Instead of completely giving up hope and becoming bitter, he started a home for other Vietnamese sufferers of Parkinson’s, as a result of the chemical. As he was no longer able to write because of the worsening shaking in his hands, he taught himself how to make drums from oil barrels and sold them for clients all over the world.
The stranger I sat next to in the park in Paris that day was kind of a hero. I spent the remainder of my days exploring the streets of Paris with Koah as my guide. As we walked, he educated me on the history of the streets and architecture, took me to botany book stores and cafes only the locals knew about and suggested a restaurant with the best food and opera singing I had ever heard. We shared our life stories and talked of the ups and downs of love, life and everything in between.
The stranger in the park in Paris became the father figure I needed in my life, and I became like the daughter he never had. Walking the streets of Paris with him reminded me that the world isn’t such a scary place and that it’s OK to open up to connecting with people, even if I was half way around the world and alone. I also learned that there is some sort of fate that draws us together, years for us to get out of our comfort zone and connect on a deeper level than just a passing hello. I learned that everyone has had their share of struggles in life, and that anyone can choose to be a hero rather than a victim.

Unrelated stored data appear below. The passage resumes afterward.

Computed values

Within GGA-PBEsol, the (001) facet of orthorhombic InBr2 (#52) (10.3 Å thick film) is found to have a surface energy of 0.04 J/m².

The (110) facet of cubic AuPdLaCa (#216) (10.2 Å thick film) was studied in SevenNet-0 (machine-learned potential), where its surface energy equals 0.42 J/m².

The (100) facet of tetragonal Zn3Ag4 (#139) (7.6 Å thick film) was studied in HSE (remark: doubtful: it includes the strain energy of another functional's geometry), where its surface energy equals 0.98 J/m².

Within PET-OMat-S (machine-learned potential), the (11-20) facet of rhombohedral TlErSe2 (#166) (4.1 Å thick film) is found to have a surface energy of 0.35 J/m².

The (110) facet of tetragonal InZn2Mg3 (#123) (4.6 Å thick film) was studied in r²SCAN, where its surface energy equals 0.72 J/m².

Within GGA-PBEsol, the (100) surface of CsKPdH4 (I-4m2) (15.2 Å film) is found to have a surface energy of 0.14 J/m².

Within r²SCAN, the (001) facet of orthorhombic Ti2ScSb (#63) (8.0 Å thick film) is found to have a surface energy of 1.72 J/m².

Within GGA-PBEsol, the (110) facet of tetragonal ZnRu5Nb4 (#123) (8.9 Å thick film) is found to have a surface energy of 2.20 J/m².

The (111) facet of cubic Ni6Y2B (#225) (13.4 Å thick film) was studied in vdW-DF3-opt2 (remark: doubtful: it includes the strain energy of another functional's geometry), where its surface energy equals 1.55 J/m².

Within r²SCAN, the (001) facet of tetragonal Hf5C4N (#87) (9.2 Å thick film) is found to have a surface energy of 1.84 J/m².

Within LAK, the (10-10) surface of NaN3 (R-3m) (7.4 Å film) (remark: doubtful: it includes the strain energy of another functional's geometry) is found to have a surface energy of 0.53 J/m².

Within r2SCAN+D3(BJ), the (11-20) facet of hexagonal ZnMg5 (#187) (9.4 Å thick film) (remark: doubtful: it includes the strain energy of another functional's geometry) is found to have a surface energy of 0.92 J/m².

Within PBEsol+D3(BJ), the (001) facet of monoclinic BeLiN (#14) (9.4 Å thick film) (remark: doubtful: it includes the strain energy of another functional's geometry) is found to have a surface energy of 3.12 J/m².

Within r²SCAN, the (110) surface of TiRuRhAl (F-43m) (4.3 Å film) is found to have a surface energy of 2.49 J/m².

The (11-20) facet of rhombohedral ZrNaS2 (#166) (7.2 Å thick film) was studied in GGA-PBEsol, where its surface energy equals 0.84 J/m².

Within GGA-PBEsol, the (0001) facet of hexagonal Li3As (#194) (15.6 Å thick film) is found to have a surface energy of 0.48 J/m².

The (100) facet of tetragonal ScSrAs (#129) (6.4 Å thick film) was studied in r²SCAN, where its surface energy equals 0.82 J/m².

Within optPBE-vdW, the (10-10) surface of SrGa5 (P6/mmm) (11.8 Å film) (remark: doubtful: it includes the strain energy of another functional's geometry) is found to have a surface energy of 0.71 J/m².

Within BEEF-vdW, the (001) surface of La2WN4 (Fddd) (13.1 Å film) (remark: doubtful: it includes the strain energy of another functional's geometry) is found to have a surface energy of 0.99 J/m².

Within r2SCAN+D3(BJ)-ATM, the (100) facet of tetragonal Sn2ZrHfS8 (#119) (8.3 Å thick film) is found to have a surface energy of 0.42 J/m².

Within GGA-PBEsol, the (010) facet of orthorhombic Co2Sc7S2 (#44) (13.5 Å thick film) is found to have a surface energy of 1.98 J/m².

The (11-20) facet of rhombohedral ZrYHCl (#160) (7.0 Å thick film) was studied in PET-MAD-S 1.6 (machine-learned potential), where its surface energy equals 0.86 J/m².

Within MACE-MPA-0 (machine-learned potential), the (100) facet of tetragonal Zn4CdO5 (#82) (11.0 Å thick film) is found to have a surface energy of 1.25 J/m².

The (110) facet of monoclinic Zn2SrCs2Se4 (#12) (12.2 Å thick film) was studied in GGA-PBEsol, where its surface energy equals 0.35 J/m².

gaseous TeHI, name: hydridoiodotellurium / ωB97X-D3(BJ) / Hirshfeld charge of the tellurium atom: 0.06 e / Hirshfeld charge of the hydrogen atom: 0.01 e / Hirshfeld charge of the iodine atom: -0.07 e
clean Co(0001) surface, bis(ethylcyclopentadienyl)ruthenium adsorbed on a full inhibitor layer of butanethiol (bound by BuSH → C4H9S* + ½ H2; 6.1 per nm²), cell footprint 1.47 nm² / r2SCAN+rVV10 (remark: not checked against measurements) / E_ads of the molecule (negative = bound): -0.50 eV
4H-SiC (space group P6_3mc, no. 186), titanium-vacancy pair (Ti_Si–V_C), C_h–Si_k site pair, total magnetization 0 μ_B (q = 0) and 1 μ_B (q = -1) / r2SCAN + one-dimensional multiphonon theory with HSE06 coupling (remark: the spin is unsure; a lower electronic state was found; from an extrapolated curve; such values missed their lab check badly, and real capture can be far faster) / electron capture cross-section σn at 300 K via direct multiphonon emission, defect charge q = 0 before capture: 1.1e-18 cm²
unsupported (001) nanosheet comprising 4 cationic layers of t-HfO2 (P42/nmc), Miller indices referred to a 3.6 × 3.6 × 5.2 Å cell, 2 H2O adsorbed per 25 Å² surface cell on each side / one-shot HSE06 on r2SCAN+rVV10 orbitals and geometries (remark: not checked against measurements; the film left that phase as it relaxed, and what it became depends on the search; sensitive to the arrangement of H; the k-mesh can miss a band edge) / mean ionization potential (IP) of the top and bottom surfaces: 7.13 eV / electron affinity averaged over both surfaces: 0.79 eV / calculated band gap (counting any surface states): 6.34 eV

Simulation summary

formula	space group	method	mass enhancement by the Gutzwiller approximation	electronic heat capacity coefficient γ by the Gutzwiller approximation, per formula unit [mJ/(mol K²)]	root-mean-square local moment along one axis by the Gutzwiller approximation, on the most magnetic site [μB]
CrRu4Ga2Al	I4mm	PBEsol+Gutzwiller	1.10	10.5	1.76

Walking the streets of Paris with him reminded me that the world isn’t such a scary place and that it’s OK to open up to connecting with people.
On my last day in Paris, Koah met me on the sidewalk outside my apartment, called me a taxi, made sure the driver knew where I was headed and handed me a bag of tiny, sweet oranges to take with me as I headed to my next destination. I cried as he hugged me, overwhelmed that this stranger in Paris cared for me in a way I hadn’t even been cared for by my own father (or any other man, for that matter.)
There is no doubt in my mind that I wouldn’t have met Koah unless I was traveling alone. There’s no way I would have ventured out of my comfort zone and opened up to a stranger playing a drum in the park. I would have walked right by him on my way to do whatever with whoever was walking beside me. Chances are, I wouldn’t have even ventured into the oldest park in Paris.
Traveling solo allows us to face our fears, learn to depend on ourselves and develop trust and connections with the strangers around us. It allows us to open ourselves to new experiences, friendships and ways of thinking and shows us just how amazing this world of ours truly is. I have stayed in contact with Koah via email over the years, and he is in the process of creating one of his amazing drums for the stranger who sat down beside him that day in the park in Paris.